Adrian was just 19 years old when he bought his first investment property. Despite struggling on a meagre apprentice's wage, he managed to purchase a property every year between 2006 and 2011. How did he do it and what problems did he encounter along the way?
“I bought my first property when I was 19 in 2006. It was a townhouse in Frankston, Victoria, and I purchased it with my brother for $235,000.
I was an apprentice carpenter at the time.
My brother was keen to invest, but like me, he was stuck on a low wage and wouldn’t be able to do it by himself.
He sold me on the idea of investing together, targeting positive cash flow properties. The first purchase worked so well that we decided to do it again, and we actually ended up purchasing another five properties together using the joint venture strategy.

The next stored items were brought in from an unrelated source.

## ScInAlN3 (P3m1), -1.2% uniaxial strain along [0001]
HSE06 hybrid DFT results
calculated lowest direct band-gap energy E_dir: 2.032 eV

## In2GaBNP3 (P1), +2% biaxial strain in the (010) plane, other dimensions held
HSE06 hybrid DFT results
calculated lowest direct band-gap energy E_dir: 0.733 eV
E(ε) − E(0): 10.53 meV per atom
mean in-plane stress (negative in compression): 4.759 GPa

## Ca4Zr3O10 (I4/mmm)
DFT (PBEsol) results
calculated lowest direct band-gap energy E_dir: 3.388 eV

## Pb3ZnSe3Te (Pm)
evGW@r2SCAN results
calculated lowest direct band-gap energy E_dir: 1.907 eV

## In4Ga2AlAs7 (C2), -0.8% biaxial strain in the (001) plane
HSE06 hybrid DFT results
calculated lowest direct band-gap energy E_dir: 0.978 eV
E(ε) − E(0): 1.241 meV per atom
mean in-plane stress (negative in compression): -1.034 GPa

## Pb2TiO4 (I4/mmm), at 3 GPa
DFT (PBEsol) results
calculated lowest direct band-gap energy E_dir: 1.361 eV

## RbMgBiCl6 (P312), at 1.5 GPa
r2SCAN0 results
calculated lowest direct band-gap energy E_dir: 6.044 eV
median optical transition energy: 11.14 eV

## Ca2AuO2Cl (R-3m), +2% biaxial strain in the (0001) plane
RS-DDH results
calculated lowest direct band-gap energy E_dir: 4.901 eV

## LaBiO3 (C2/m)
HSE06 hybrid DFT results
calculated lowest direct band-gap energy E_dir: 3.855 eV
harmonic mean of the directional hole effective masses: 2.134 m_0

## WAlO4 (C2/m), +2.4% biaxial strain in the (001) plane
GLLB-SC results
calculated lowest direct band-gap energy E_dir: 1.989 eV

## brookite (TiO2), +2.25% shear strain between [001] and [010]
r2SCAN meta-GGA results
calculated lowest direct band-gap energy E_dir: 2.701 eV
lab value: unstrained TiO2 (brookite, Pbca): band gap = 3.2 eV

## MgCd5Se2Te4 (P3m1)
r2SCAN meta-GGA results
calculated lowest direct band-gap energy E_dir: 0.902 eV

## Ag2ZnSnS4 (I-42m)
HSE06 hybrid DFT results
calculated lowest direct band-gap energy E_dir: 1.442 eV

## K2Te5 (C2/m)
HSE06 hybrid DFT results
calculated lowest direct band-gap energy E_dir: 1.108 eV

## C6N6O3 (P21), +1.5% biaxial strain in the (001) plane
HSE06+D3(BJ) results
calculated lowest direct band-gap energy E_dir: 3.937 eV

## C16H10CdN4O2 (P-1)
HSE06+D3 results
calculated lowest direct band-gap energy E_dir: 3.526 eV
harmonic mean of the directional hole effective masses: 2.546 m_0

We purchased another two properties in Melbourne, in Albion and Maidstone, and three in Queensland – in Beenleigh, Labrador and Leichhardt.
They were all purchased for between $180,000 to $320,000 and all followed the same strategy – focusing on cash flow rather than equity.

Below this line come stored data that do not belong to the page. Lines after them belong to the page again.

First-principles data

1. CaCdO2 [P4/mmm, No. 123]: r²SCAN formation energy relative to the convex hull 2 meV/atom, cohesive energy (E_coh) 4.46 eV atom⁻¹, D_calc 5.74 g/cm3
2. YSc2ZrN4 [P2/m, No. 10]: r²SCAN wavelength at the reflectance minimum 660 nm, reflectivity at the dip 1 %
3. Ca2Ni3AgSb4 [P-4m2, No. 115]: r²SCAN (ρλ)_max (worst transport axis) 29.8 ×10⁻¹⁶ Ω m²
4. MgPt6Al5 [C2/m, No. 12]: r²SCAN optical absorption per unit volume of a small spherical particle in water between 400 and 700 nm 20 μm²/μm³, optical absorption per unit volume of a small spherical particle in water between 700 and 1350 nm 5.9 μm²/μm³
5. Fe4OF6 [P4_2/nmc, No. 137]: r2SCAN+U band gap pressure coefficient 15.5 meV/GPa, theoretical derivative of the band gap with respect to ln V -1.95 eV, theoretical rate of change of the minimum vertical gap with the natural logarithm of volume -2.00 eV, relative change in magnetic moment per unit volumetric strain, (dM/M)/(dV/V) 0.07, bulk modulus under hydrostatic loading 126 GPa
6. Ba2VO3(PO4) [Cm, No. 8]: r²SCAN formation energy relative to the convex hull 74 meV/atom, cohesive energy (E_coh) 5.87 eV atom⁻¹, D_calc 4.05 g/cm3
7. Sr2Rh2Sn3 [C2/m, No. 12]: r²SCAN mean atoms-in-molecules (AIM) charge on Sr 1.34 e, mean atoms-in-molecules (AIM) charge on Rh -1.09 e, mean atoms-in-molecules (AIM) charge on Sn -0.17 e
8. CoNiIr [Cmcm, No. 63]: r²SCAN atomic volume 12.1 Å3/atom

However, savvy timing on the Frankston and Maidstone purchase in particular meant there was some decent equity growth as well – but I didn’t realise that until later.

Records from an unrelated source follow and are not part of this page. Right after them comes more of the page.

Computed values

When Ca6S2Se3Te in C2/m, No. 12 is calculated with DFT (PBEsol), the longitudinal sound speed in the polycrystalline material is 5.169 km/s, the aggregate shear-wave velocity VS is 3.068 km/s and the θD from elastic constants is 344.8 K.

When Ba2MgSeO6 in Fm-3m is calculated with PET-OMAD-S (machine-learned potential), the longitudinal sound speed in the polycrystalline material is 6.082 km/s, the aggregate shear-wave velocity VS is 3.547 km/s and the θD from elastic constants is 504.6 K.

When Rh3Si in P4/mmm, No. 123 is calculated with DFT (PBEsol), the longitudinal sound speed in the polycrystalline material is 6.104 km/s, the aggregate shear-wave velocity VS is 3.176 km/s and the θD from elastic constants is 448.6 K.

We ran DFT (PBEsol) on CoNi2Pd in R3m, No. 160 and found that its longitudinal sound speed in the polycrystalline material is 5.803 km/s, its aggregate shear-wave velocity VS is 2.990 km/s and its θD from elastic constants is 439.8 K.

We ran DFT (LDA) on antifluorite Na2Se in Fm-3m and found that its longitudinal sound speed in the polycrystalline material is 4.252 km/s, its aggregate shear-wave velocity VS is 2.427 km/s and its θD from elastic constants is 276.4 K.

When CsH4KRb2 in Cmmm, No. 65 is calculated with DFT (LDA), the longitudinal sound speed in the polycrystalline material is 3.032 km/s, the aggregate shear-wave velocity VS is 1.612 km/s and the θD from elastic constants is 187.6 K.

We ran SevenNet-l3i5 (machine-learned potential) on InSiZr6 in Pm-3, No. 200 and found that its longitudinal sound speed in the polycrystalline material is 4.804 km/s, its aggregate shear-wave velocity VS is 2.353 km/s and its θD from elastic constants is 285.0 K.

When EuGe4Ir4Sr in Cmmm, No. 65 is calculated with hybrid DFT (HSE06), the longitudinal sound speed in the polycrystalline material is 4.355 km/s, the aggregate shear-wave velocity VS is 2.638 km/s and the θD from elastic constants is 327.0 K.

We ran DFT (PBEsol) on Zr3Ru6SnGe2 in Immm and found that its longitudinal sound speed in the polycrystalline material is 5.944 km/s, its aggregate shear-wave velocity VS is 3.199 km/s and its θD from elastic constants is 426.9 K.

We ran DFT (PBEsol) on Sr4SeTeS2 in Cmmm and found that its longitudinal sound speed in the polycrystalline material is 4.412 km/s, its aggregate shear-wave velocity VS is 2.590 km/s and its θD from elastic constants is 275.4 K.

We ran hybrid DFT (HSE06) on CoRu5Ta2 in I4/mmm, No. 139 and found that its longitudinal sound speed in the polycrystalline material is 5.972 km/s, its aggregate shear-wave velocity VS is 3.188 km/s and its θD from elastic constants is 440.8 K.

When Ba3Hf2P6Ti in C2/m, No. 12 is calculated with DFT (PBEsol), the longitudinal sound speed in the polycrystalline material is 4.713 km/s, the aggregate shear-wave velocity VS is 2.667 km/s and the θD from elastic constants is 310.7 K.

We ran DFT (PBEsol) on BHfNi2Rh3Ti2 in Amm2, No. 38 and found that its longitudinal sound speed in the polycrystalline material is 6.024 km/s, its aggregate shear-wave velocity VS is 3.256 km/s and its θD from elastic constants is 460.6 K.

When AuNb6Rh in Pm-3, No. 200 is calculated with SevenNet-l3i5 (machine-learned potential), the longitudinal sound speed in the polycrystalline material is 5.075 km/s, the aggregate shear-wave velocity VS is 2.107 km/s and the θD from elastic constants is 272.2 K.

We ran MACE-MPA-0 (machine-learned potential) on Mg6O8Zr in Fm-3m, No. 225 and found that its longitudinal sound speed in the polycrystalline material is 8.033 km/s, its aggregate shear-wave velocity VS is 4.793 km/s and its θD from elastic constants is 712.4 K.

We ran DFT (r2SCAN) on BCSc6Sn2 in Fm-3m, No. 225 and found that its longitudinal sound speed in the polycrystalline material is 6.740 km/s, its aggregate shear-wave velocity VS is 4.241 km/s and its θD from elastic constants is 517.8 K.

I was happy to invest, but it was really my brother who got the ball rolling. He’d drive the direction of the purchase – I’d help with the research, but my main role, as I saw it, was saving for my half of the deposit.
It wasn’t until I was 23 or 24 that I finally had that moment of realisation of ‘S**t, there’s some equity there already, and these properties are almost taking care of themselves after tax.’
It was around that time that I had also finished up my apprenticeship and moved into a better-paying role.
It was 2011 by this stage, and I decided to go it alone. Joint ventures had worked well up until this point – they allowed me to get a foot on the property ladder and spend years in the market that I wouldn’t otherwise have had.
People criticise joint ventures as a compromise measure, but I tend to focus on the mantra ‘It’s not timing the market, but time in the market that matters’, and without joint ventures I would have spent a lot longer not being in the market.
But the serviceability issues associated with joint ventures were starting to take their toll by 2011, and I could foresee significant issues in the future if my brother and I continued purchasing together. You see, the banks don’t like joint borrowing.
They tend to assess half of the income from the joint properties against each applicant, but they put all the debt against each name. So it throws your figures right out and make it look like you’ve got a lot of debt with very little income to service it.
Since then, I’ve purchased another three properties on my own. I’ve now begun to focus on capital growth more than income, and my most recent purchase in Moonee Ponds and Brunswick are actually negatively geared.
I’m at a different phase of my career and investment journey and the new strategy – targeting unique properties with potential for significant future value growth – reflects that.
I’m now looking to make my next purchase – to add my tenth property to the portfolio. I certainly wouldn’t be at this stage if it weren’t for joint ventures – and my brother’s motivation!”